Three-dimensionally ordered macroporous LaMnAl11O19-supported Pd nanocatalysts highly active for methane combustion

Abstract

Three-dimensionally ordered macroporous (3DOM) LaMnAl11O19 and 0.97wt% Pd/3DOM LaMnAl11O19 samples with a good-quality 3DOM structure have been prepared using the poly(methyl methacrylate) (PMMA)-templating and polyvinyl alcohol (PVA)-protected reduction methods, respectively. The Pd nanoparticles (NPs) with a size of 2–5nm were uniformly dispersed on the macropore wall surface of 3DOM LaMnAl11O19. Due to the highest adsorbed oxygen species concentration and the best low-temperature reducibility, the 0.97wt% Pd/3DOM LaMnAl11O19 sample showed the best catalytic activity for methane combustion, with the reaction temperatures (T10%, T50%, and T90%) required for achieving methane conversions of 10, 50, and 90% being 259, 308, and 343°C at SV=20,000mL/(gh), respectively. The 0.97wt% Pd/3DOM LaMnAl11O19 catalyst was catalytically stable, whereas the 0.98wt% Pd/3DOM Mn2O3 sample was partially deactivated after 50h of methane oxidation. The introduction of 3.0vol% H2O or 2.0 vol% CO2 to the reaction system resulted in the reversible deactivation of 0.97wt% Pd/3DOM LaMnAl11O19, but the addition of 100ppm SO2 led to the irreversible deactivation of the catalyst.
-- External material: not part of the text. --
First-principles data

r2SCAN run on Cu2PdSn [Pmn21] finished: theoretical band gap = 0.00 eV
HSE06@PBE run on Zn2GeSe2S2 [Fmm2], 1 + 1 superlattice finished: theoretical band gap = 2.82 eV
PBEsol run on rock-salt HfC finished: theoretical band gap = 0.00 eV
HSE06@PBE run on Zn4TeSeS2 [Cm, #8], 1 + 1 superlattice finished: theoretical band gap = 1.81 eV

It is concluded that the good-quality 3DOM structure, uniformly dispersed Pd NPs, high adsorbed oxygen species concentration, good low-temperature reducibility, and strong interaction between Pd NPs and 3DOM LaMnAl11O19 were accountable for the good catalytic performance of 0.97wt% Pd/3DOM LaMnAl11O19.